Question

The maximum peak to peak voltage of an AM wave is 24 mV and the minimum peak to peak voltage is 8 mV, then the modulation factor (${m_a}$) is:
(A) 50 %
(B) 75 %
(C) 25 %
(D) 10 %

Answer 1

Hint We can say that in general terms the ratio of the peak variation in the modulation actually is applicable for the transmitter to the maximum variation for which the transmitter is specifically designed.

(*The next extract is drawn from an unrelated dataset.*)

6.19, 12.31], [-2.06, 2.06, 12.31], [-6.19, 4.13, 13.68], [-2.06, 4.13, 13.68], [0.0, 0.0, 15.28], [0.0, 4.13, 15.28], [0.0, 6.19, 16.88], [0.0, 2.06, 16.88], [-2.06, 6.19, 18.24], [-2.06, 2.06, 18.24], [-6.19, 4.13, 19.61], [-2.06, 4.13, 19.61], [0.0, 0.0, 21.21], [0.0, 4.13, 21.21], [0.0, 6.19, 22.81], [0.0, 2.06, 22.81], [-2.06, 6.19, 24.17], [-2.06, 2.06, 24.17], [-6.02, 4.14, 25.55], [-2.12, 4.13, 25.51], [-0.02, 8.0, 27.12], [-8.21, 4.0, 26.88], [-0.19, 5.85, 28.68], [-0.08, 1.97, 28.5], [-2.05, 1.17, 29.6], [-6.19, 2.06, 7.62], [-2.07, 0.23, 7.65], [-6.19, 8.02, 7.65], [-4.13, 4.12, 9.34], [-4.13, 8.25, 9.34], [-4.12, 2.06, 10.96], [-4.13, 6.19, 10.96], [-6.19, 2.06, 12.31], [-6.19, 6.19, 12.31], [-2.06, 0.0, 13.68], [-6.19, 0.0, 13.68], [-4.13, 4.13, 15.28], [-4.13, 0.0, 15.28], [-4.13, 2.06, 16.88], [-4.13, 6.19, 16.88], [-6.19, 2.06, 18.24], [-6.19, 6.19, 18.24], [-2.06, 0.0, 19.61], [-6.19, 0.0, 19.61], [-4.13, 4.13, 21.21], [-4.13, 0.0, 21.21], [-4.13, 2.06, 22.81], [-4.13, 6.19, 22.81], [-6.19, 2.06, 24.17], [-6.19, 6.19, 24.17], [-2.11, 0.01, 25.56], [-6.2, 8.23, 25.55], [-4.01, 4.27, 27.34], [-4.18, 0.26, 27.19], [-4.36, 2.28, 29.02], [-3.95, 6.52, 28.96], [-6.34, 6.34, 29.63], [-6.88, 3.88, 42.78], [-6.35, 1.66, 42.51], [-0.46, 2.04, 42.39], [-8.2, 8.06, 41.74], [-5.02, 3.0, 41.35], [-6.87, 1.14, 40.36], [-0.95, 1.55, 39.95], [-0.48, 7.53, 39.52], [-5.53, 2.47, 39.06], [-7.88, 2.88, 38.7], [-1.45, 1.05, 37.68], [-6.55, 4.21, 37.29], [-6.09, 1.92, 36.85], [-0.11, 2.38, 36.41], [-7.97, 0.03, 36.01], [-7.05, 3.71, 35.01], [-6.65, 1.36, 34.62], [-0.68, 1.81, 34.18], [-0.21, 7.78, 33.72], [-5.33, 2.69, 33.34], [-7.17, 0.89, 32.34], [-1.25, 1.26, 31.93], [-3.55, 1.75, 31.54], [-5.77, 2.15, 31.08], [-8.04, 2.67, 30.76], [-4.13, 1.13, 42.78], [-3.6, 7.16, 42.51], [-5.97, 7.55, 42.39], [-5.45, 5.31, 41.74], [-2.26, 0.24, 41.35], [-4.11, 6.65, 40.36], [-6.46, 7.05, 39.95], [-5.99, 4.77, 39.52], [-2.78, 7.98, 39.06], [-5.13, 0.13, 38.7], [-6.96, 6.56, 37.68], [-3.8, 1.45, 37.29], [-3.33, 7.42, 36.85], [-5.62, 7.89, 36.41], [-5.22, 5.53, 36.01], [-4.3, 0.96, 35.01], [-3.89, 6.86, 34.63], [-6.19, 7.32, 34.18], [-5.73, 5.03, 33.76], [-2.55, 8.17, 33.34], [-4.35, 6.35, 32.42], [-6.73, 6.77, 31.95], [-0.75, 7.26, 31.36], [-3.09, 7.65, 31.02], [-5.31, 8.21, 31.0], [-1.38, 6.64, 42.78], [-0.84, 4.41, 42.51], [-3.21, 4.79, 42.39], [-2.7, 2.56, 41.74], [-7.77, 5.75, 41.35], [-1.36, 3.89, 40.36], [-3.71, 4.3, 39.95], [-3.23, 2.02, 39.52], [-0.03, 5.23, 39.06], [-2.38, 5.63, 38.7], [-4.2, 3.81, 37.68], [-1.05, 6.96, 37.29], [-0.58, 4.67, 36.85], [-2.87, 5.14, 36.41], [-2.46, 2.78, 36.01], [-1.53, 6.46, 35.0], [-1.13, 4.11, 34.61], [-3.43, 4.56, 34.21], [-2.96, 2.27, 33.77], [-8.08, 5.43, 33.3], [-1.62, 3.6, 32.33], [-3.94, 4.06, 32.04], [-6.25, 4.43, 31.49], [-0.32, 4.96, 31.02], [-2.57, 5.41, 30.9]], "relaxed_positions_A": [[-2.06, 6.19, 7.62], [-6.2, 4.36, 7.65], [-2.07, 3.89, 7.65], [-0.0, 8.25, 9.34], [-0.0, 4.12, 9.34], [-8.25, 6.19, 10.96], [-0.0, 2.06, 10.96], [-2.06, 6.19, 12.31], [-2.06, 2.06, 12.31], [-6.19, 4.13, 13.68], [-2.06, 4.13, 13.68], [0.0, 0.0, 15.28], [0.0, 4.13, 15.28], [0.0, 6.19, 16.88], [0.0, 2.06, 16.88], [-2.06, 6.19, 18.24], [-2.06, 2.06, 18.24], [-6.19, 4.13, 19.61], [-2.06, 4.13, 19.61], [0.0, 0.0, 21.21], [0.0, 4.13, 21.21], [0.0, 6.19, 22.81], [0.0, 2.06, 22.81], [-2.06, 6.19, 24.17], [-2.06, 2.06, 24.17], [-6.03, 4.14, 25.55], [-2.14, 4.13, 25.5], [0.01, 8.0, 27.13], [-8.23, 4.01, 26.88], [-0.28, 5.86, 28.66], [-0.08, 1.97, 28.5], [-2.03, 1.14, 29.62], [-6.19, 2.06, 7.62], [-2.07, 0.23, 7.65], [-6.19, 8.02, 7.65], [-4.13, 4.12, 9.34], [-4.13, 8.25, 9.34], [-4.12, 2.06, 10.96], [-4.13, 6.19, 10.96], [-6.19, 2.06, 12.31], [-6.19, 6.19, 12.31], [-2.06, 0.0, 13.68], [-6.19, 0.0, 13.68], [-4.13, 4.13, 15.28], [-4.13, 0.0, 15.28], [-4.13, 2.06, 16.88], [-4.13, 6.19, 16.88], [-6.19, 2.06, 18.24], [-6.19, 6.19, 18.24], [-2.06, 0.0, 19.61], [-6.19, 0.0, 19.61], [-4.13, 4.13, 21.21], [-4.13, 0.0, 21.21], [-4.13, 2.06, 22.81], [-4.13, 6.19, 22.81], [-6.19, 2.06, 24.17], [-6.19, 6.19, 24.17], [-2.1, 0.01, 25.57], [-6.18, 8.24, 25.54], [-4.03, 4.25, 27.35], [-4.17, 0.24, 27.21], [-4.38, 2.25, 29.03], [-4.01, 6.48, 28.95], [-6.42, 6.34, 29.65], [-6.89, 3.89, 42.83], [-6.36, 1.66, 42.56], [-0.47, 2.05, 42.43], [-8.21, 8.06, 41.78], [-5.02,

Complete step by step answer
We know that,
${V_{\max }} = \dfrac{{24}}{2} = 12mV$
And the value of ${V_{\min }} = \dfrac{8}{4} = 4mV$
So now the value of modulation factor is:
$\dfrac{{{V_{\max }} - {V_{\min }}}}{{{V_{\max }} + {V_{\min }}}} = \dfrac{{12 - 4}}{{12 + 4}} = \dfrac{8}{{16}} = \dfrac{1}{2}$ $\dfrac{{{V_{\max }} - {V_{\min }}}}{{{V_{\max }} + {V_{\min }}}} = \dfrac{{12 - 4}}{{12 + 4}} = \dfrac{8}{{16}} = \dfrac{1}{2}$
So now the percentage is given as:
0.5 or 50 %

Note It should be known to us that the modulation index is defined as the ratio between the frequency derivation to the modulating frequency. From this formula and also the explanation of the modulation index, we will see that there is no term present which will be including the carrier frequency. This signifies that it will be totally independent of the carrier frequency.